From:T. A. McLeay <conlang@...>
Date:Tuesday, September 4, 2007, 8:35
taliesin the storyteller wrote:
> * T. A. McLeay said on 2007-09-04 08:01:44 +0200 >> Philip Newton wrote: >>> What's ue-ligature's Unicode codepoint? I can't remember >>> coming across that one. >> LATIN SMALL LETTER UE U+1D6B (in Phonetic Extensions, down the >> back), it has no capital counterpart. >> >> I'm not sure what use it has that it's been included in >> Unicode. > > In the beginning, unicode included all symbols that occurred in > already existing charsets. Lately there's been a rush to add > symbols that have never had a charset, like for instance every > single hanji-character that has ever existed, cuneiform, > phaistos disk... > > So: if {ue} was included early, it doesn't need to be useful in > any way, it's just there to ensure that you can convert between > unicode and older charsets without ambiguity. If it is a late > inclusion it is quite likely that it was used in medieval > manuscripts, as plenty of variants and scribe's abbreviations > are making it in now.

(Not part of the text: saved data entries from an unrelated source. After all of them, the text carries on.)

Rough figures, taken from calculations and perturbed at random

| compound | system | theory | result |
|---|---|---|---|
| ZB GaAs | gallium–hydrogen defect pair (Ga_{As}–H_{i}) | approximate DFT-HSE06 | association energy (energy cost of separating the pair) for neutral defects 1.59 eV |
| cubic Sc2O3 | nitrogen–nitrogen defect pair (N_{O}–N_{O}) | approximate DFT-HSE06 | association energy (energy cost of separating the pair) for N_{O}^{0} + N_{O}^{2+} ⇌ (N_{O}–N_{O})^{2+} 3.96 eV |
Machine-learning estimates, not calculations

GaN, V<sub>Ga</sub>–N<sub>i</sub> complex by ML-predicted HSE06 hybrid DFT (remark: shallow levels aren't counted) → (2+/+) CTL above the VBM 0.73 eV
alpha-quartz GeO2 (space group P3121), La on Ge's site next to a vacancy of O by ML-HSE06 hybrid DFT → complex binding energy (Fermi level in the middle of the gap, positive = bound) 2.72 eV
ZrO<sub>2</sub> (space group P4<sub>2</sub>/nmc, No. 137), V<sub>Zr</sub>-mediated Al<sub>Zr</sub> diffusion, tetragonal, charge state -5 by surrogate HSE06 hybrid DFT → migration barrier 2.67 eV
beta-Ga<sub>2</sub>O<sub>3</sub>, Cl<sub>O</sub>–Mo<sub>Ga</sub> complex by estimated HSE06 hybrid DFT → complex binding energy ((Cl<sub>O</sub>-Mo<sub>Ga</sub>)<sup>2+</sup> from Cl<sub>O</sub><sup>+</sup> + Mo<sub>Ga</sub><sup>+</sup>, positive = bound) -0.56 eV
Pt (space group Fm-3m), Li migration by the vacancy mechanism, fcc, on Pt's site, paired with a vacancy of Pt by ML-predicted r2SCAN meta-GGA → migration barrier 1.03 eV
SiC (space group F-43m, No. 216), interstitial Ni diffusion, 3C, charge state +1 by ML-estimated r2SCAN meta-GGA → migration barrier 1.88 eV
GaAs, Te<sub>As</sub>–Ni<sub>i</sub> complex by estimated HSE06 hybrid DFT → complex binding energy ((Te<sub>As</sub>-Ni<sub>i</sub>)<sup>+</sup> from Te<sub>As</sub><sup>+</sup> + Ni<sub>i</sub><sup>0</sup>, positive = bound) 0.05 eV
diamond (C), O<sub>C</sub>–Be<sub>i</sub> complex by ML-estimated HSE06 hybrid DFT → complex binding energy ((O<sub>C</sub>-Be<sub>i</sub>)<sup>0</sup> from O<sub>C</sub><sup>0</sup> + Be<sub>i</sub><sup>0</sup>, positive = bound) 3.77 eV
zinc-blende ZnSe (space group F-43m), Al on Zn's site next to C on Zn's site by estimated HSE06 hybrid DFT → complex binding energy ((Al<sub>Zn</sub>-C<sub>Zn</sub>)<sup>-</sup> from Al<sub>Zn</sub><sup>+</sup> + C<sub>Zn</sub><sup>2-</sup>, positive = bound) 0.99 eV
2H-MoS2 (space group P63/mmc), F on S's site next to Se on S's site by ML-HSE06 hybrid DFT (remark: shallow levels aren't counted) → (0/-) CTL above the VBM 1.31 eV
zinc-blende SiGe (space group F-43m), B on Ge's site next to interstitial N, an ordered alloy by ML-predicted HSE06 hybrid DFT (remark: shallow levels aren't counted) → (0/-) CTL above the VBM 0.65 eV
Ge, S<sub>Ge</sub>–Te<sub>Ge</sub> complex by ML-estimated HSE06 hybrid DFT → complex binding energy (neutral defects, positive = bound) 1.67 eV
AlN, B<sub>Al</sub>–Sb<sub>Al</sub> complex by estimated HSE06 hybrid DFT → complex binding energy (Fermi level at the conduction band minimum, positive = bound) 0.96 eV
m-HfO<sub>2</sub>, La<sub>Hf</sub>–N<sub>i</sub> complex by ML-predicted HSE06 hybrid DFT → complex binding energy (Fermi level at the conduction band minimum, positive = bound) -0.17 eV
Si, Cu<sub>i</sub>–O<sub>i</sub> complex by ML-HSE06 hybrid DFT → complex binding energy (neutral defects, positive = bound) 0.24 eV
alpha-Al2O3 (space group R-3c), B on Al's site next to Nb on Al's site by estimated HSE06 hybrid DFT → complex binding energy (neutral defects, positive = bound) 0.62 eV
Estimates for ideal, clean interfaces

P6/mmm YbSi2(10-11) on Fm-3m Ir(111) by ML-r²SCAN+rVV10 => ideal work of separation (W_sep) 3.77 J/m2
niobium(110)/nickel monosilicide (011) stack by ML-r²SCAN+rVV10 (remark: this method has passed no lab check, and failed one on pairs that react) => separation work 3.83 J/m2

It was included late, and it's included in Phonetic Extensions, which AFAIK includes only characters primarily used in non-IPA 20th century phonetic notations (e.g. many are from the Uralic alphabet, some (slashed th) are used by English dictionaries. I have looked and not found the source of the character, but perhaps I am not looking hard enough. (When I created the Føtisk alphabet, I don't think I was aware that it was included in Unicode. It may not have been: It might have been included in 4.1 (a large number of phonetic symbols were added at that stage), and I might have started Føtisk before 2005.) -- Tristan.